=== GOAL OF THE EXERCISE ===
According to the text on affordability in family law, what is a tried and true way to increase costs?

=== TEXT PASSAGE ===
□ □ □ □ □

On Behalf of | May 6, 2013 | Affordability

Lately there has been a strong trend against affordability in family law.  In other words, there has been a strong trend toward increasing costs.  A tried and true way to increase costs in family law is to deny the obvious.  Let me give you a few examples:

A dad claims he ought to receive primary custody despite the fact that the mother has only worked part time so that she could be home with the parties’ children and dad has nothing outrageously bad to say about mom;

A dad claims he is not in contempt even though he hasn’t paid dime one of child support in well over a year, although he has managed to purchase a $30,000 truck and move in with his now pregnant girlfriend to help raise her three other children; 

A mom claims that dad should only receive supervised visitation because he has moved out of the house and in with the new woman in his life and mom can’t bear the thought that the children might be without her for several days at a time.

The examples of denying the obvious and therefore making family law far more costly are fairly endless.

What causes this antipathy to affordability? Foolishness is one possibility; a belief that judges were born yesterday, could be another; and then, from the point of view of the attorney who is promoting such ridiculous contentions there is always down-right greed.

Objectivity is hard, so maybe a party can get lost in subjectivity and no rational person can be found to bounce the nonsense off of.  But even if there are no friends who can or are willing to check the raging me-isms, the party himself (or herself) has a responsibility to ask the tough questions like, “really?”  

Then there is counsel.  I’ve blogged about this often.  Counsel has value, not just in advocacy but even more in counseling and advising.  Counsel is not and should not be a mere mouthpiece.  Counsel should not be just a cheerleader. Instead, counsel should be the conduit between the client and judge and the conduit between the judge and the client.  It is counsel’s job to know the ropes, the way the waters run.  It is counsel’s job to know the truth.  It is also counsel’s job to tell the truth, to the Court, yes, but to the client, too.

Too many counsel fear that truth.  They think that if they tell the client the truth, the retainers will dry up and they’ll be forced to resign their day jobs.  So counsel will act like they’ve swallowed the Kool-aide too, perhaps they even dispensed it, and the money-wasting, time eating dance deeper into absurd conclusions carries on until one party, or both, run out of money.

What a waste.

You can’t not respond to an absurd contention or bizzare conclusion just because it is absurd or bizzare.  In our system, if one party doesn’t respond and remains silent, the other party will most certainly win.  If mom doesn’t educate the judge that she is a part-time employee so that she can stay home with the kids, if mom doesn’t point out that dad bought a truck and is raising three kids that are not his own and if dad doesn’t show that he’s a great dad even though a less than desirable husband, the other party will prevail and accomplish their otherwise un-accomplish-able goals.

Still, what a waste.

Fighting for fighting’s sake is a fools game.  Striking back at any perceived wrong is wrong itself.  As Ghandi said, “An eye for an eye leaves the whole world blind.” As families we should and can do so much better, starting by never denying the obvious.    

As families and as rational beings we can preserve our assets for our children and for ourselves.  

The family will keep its own money and the attorneys will still make out just fine, thank you.

□ □ □ □ □

=== DATA SEGMENT ===
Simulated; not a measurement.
{"subject": "A step of wet etching: the Zn–O bond of Zn(OH)(H₂O)₂–OZn(OH)(H₂O)₂, attacked in water by water, helped by NH₃, with 3 further water molecules", "context": "The cluster is a free molecule that stands for one site of an oxide of In, Ga, Zn or Sn, such as IGZO or ITO, with no lattice to hold it. A metal starts with at most four neighbours here, fewer than it has in many solids, and so may react far more easily than its film. Its levels include its uptake of water, which is taken to be fast, so they aren't like for like with a nonmetal's. B3LYP-D4, which chose how much it takes up, binds each further ligand about 10 kJ/mol more weakly than ωB97M-V, so it may have too few. The etchant is met in ammonia and the SC-1 clean. Clusters and etchants are crossed systematically, so this needn't be a workable etch, and one step's rate isn't a film's etch rate.", "cluster_smiles": "[OH][Zn](<-[OH2])(<-[OH2])[O:2][Zn:1]([OH])(<-[OH2])<-[OH2]", "etchant_smiles": "[OH2:3].N", "numbered_atoms": "1 is the centre, 2 leaves it, and 3 or an atom like it attacks. Protons on N, O, S and halogens are free to move, so the names are of the starting forms.", "total_charge": 0, "method": {"search": "A learned potential (OrbMol-v2), with a correction for the solvent that we fitted to DFT, searched at random for the complexes, intermediates and saddles, with protons passing directly or by way of the other molecules. It kept only paths on which the named etchant breaks the named bond, though a water may bind the centre too, and which leave the cluster's other bonds whole. So an attack by another of the molecules, on another bond or on a capping group may be faster. It also left out structures with a further bridge to a metal, which can be much lower. Most of that search ran on a quicker network that we taught to copy the potential, which then refined the lowest. All structures are closed shells, so no path by way of radicals, or of the solid's own electrons and holes, was searched.", "structures_and_vibrations": "B3LYP-D4 in PySCF, in a C-PCM continuum of water with SMD's radii (but at least 2 Å for metals), then converged the lowest candidates, followed each saddle downhill to both its ends by relaxations in short steps, and gave the vibrations, by differences of its forces. Its basis is def2-SVP on H to F, and def2-TZVP on heavier atoms without the main groups' f functions, with diffuse functions on N, chalcogens and halogens. Every structure, vibration and energy here is from DFT or beyond. B3LYP-D4 can misjudge two unlike saddles by 30 kJ/mol against ωB97M-V, so one that it passed over may be lower in that method.", "energies": "Final energies are single points by PySCF, in the def2-TZVPD basis with density fitting, in SMD's continuum of water at 25 °C, with SMD18's radii for Br and I and at least 2 Å for each metal. Elements past Kr have def2's scalar-relativistic core potentials, and there is no other relativity, no spin–orbit coupling and no counterpoise correction. The second continuum is C-PCM, with 1.2 times the van der Waals radii (1.32 Å for H, and at least 2.4 Å for metals) and no surface tensions. The values in a vacuum are on the same structures. There most ions with two or more negative charges don't bind their last electrons, which only the basis holds in. CCSD(T) is a composite estimate of its basis limit in a vacuum, with ωB97M-V's solvation energy added: Hartree–Fock in quadruple zeta, MP2's correlation extrapolated from triple and quadruple zeta (both by PySCF), and Psi4's DLPNO-CCSD(T) less its local MP2 in triple zeta, with its normal cut-offs, but for a tight one on pairs and looser ones on triples. The bases are jun-cc-pV(n+d)Z for H, B to F and Al to Cl, cc-pwCVnZ for the d block, and aug-cc-pwCVnZ less its highest diffuse shell for the heavier p block, with core potentials from Cu on. The d block's outer cores and the heavier p block's d shells are correlated, and other cores are frozen. On 14 small reactions of ours, the local approximation was 0.014 eV (0.6% of their mean size) from canonical CCSD(T) on average, and at most 0.04 eV (3%), and bound every complex a little too weakly.", "charges_and_bond_orders": "Charges, Wiberg's bond orders (both in intrinsic atomic orbitals) and frontier levels are ωB97M-V's in SMD. Atoms are numbered by their lines in that point's own structure, and angles are in degrees.", "free_energies": "A free energy adds to each method's energy the zero-point and thermal terms of a rigid rotor and harmonic oscillator, with Grimme's free-rotor entropy for soft modes, at 1 mol/L. Each state is the lowest arrangement that was found for it, with no symmetry number or entropy of conformers, so values are for one bond. Changes of conformer and of hydrogen bonds, the moves of protons away from an intermediate's centre or within the reactants' and products' complexes, and a metal's uptake of water are all taken to be fast.", "barriers_and_rates": "The barrier is the largest rise in free energy along the path, from the separate reactants, their complex, or any intermediate that is reached before that rise's top. B3LYP-D4, with estimated thermal terms, judges which minima off the path are so reached, and in a few cases in 1,000 a near tie there changes the barrier by 10 to 40 kJ/mol. Rates are Eyring's, with no tunnelling or recrossing. The continuum is that of pure water at 25 °C at every temperature, which is a rough stand-in for a hot or concentrated bath, and its own entropy is counted in the energy. Bringing molecules together costs a gas's entropy here, so a barrier from the separate reactants probably grows too fast with temperature, by roughly 15 kJ/mol in 100 K, and these rates give no reliable activation energy."}, "known_errors": "These calculations missed their check against measurements, in every method. On 31 measured rates of molecules in water, ωB97M-V's barriers are 14 kJ/mol (18%) off on average, which is over a hundredfold in rate. It orders 50 of 53 clearly different pairs of molecules' rates rightly, but its differences are about as far off as the measured ones are large. Against 19 etch rates of Si, Ge and their compounds, each taken as one site's barrier, it's 29 kJ/mol (31%) off, and orders only 16 of 21 clear pairs rightly, so it doesn't predict selectivities. Its 22 activation energies are 30 kJ/mol (51%) too low on average. No molecule tested an oxidation, fluoride's attack on Si, or any bond of Si or Ge but Si–O, and nothing tested HfO₂, ZrO₂, a low-k film or any III–V compound but AlN. For metals, ωB97M-V's barriers are 16 kJ/mol (30%) too low on average for eight exchanges on dissolved Al and Ga. Against nine etch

□ □ □ □ □

=== COMPLETED EXERCISE ===
Denying the obvious.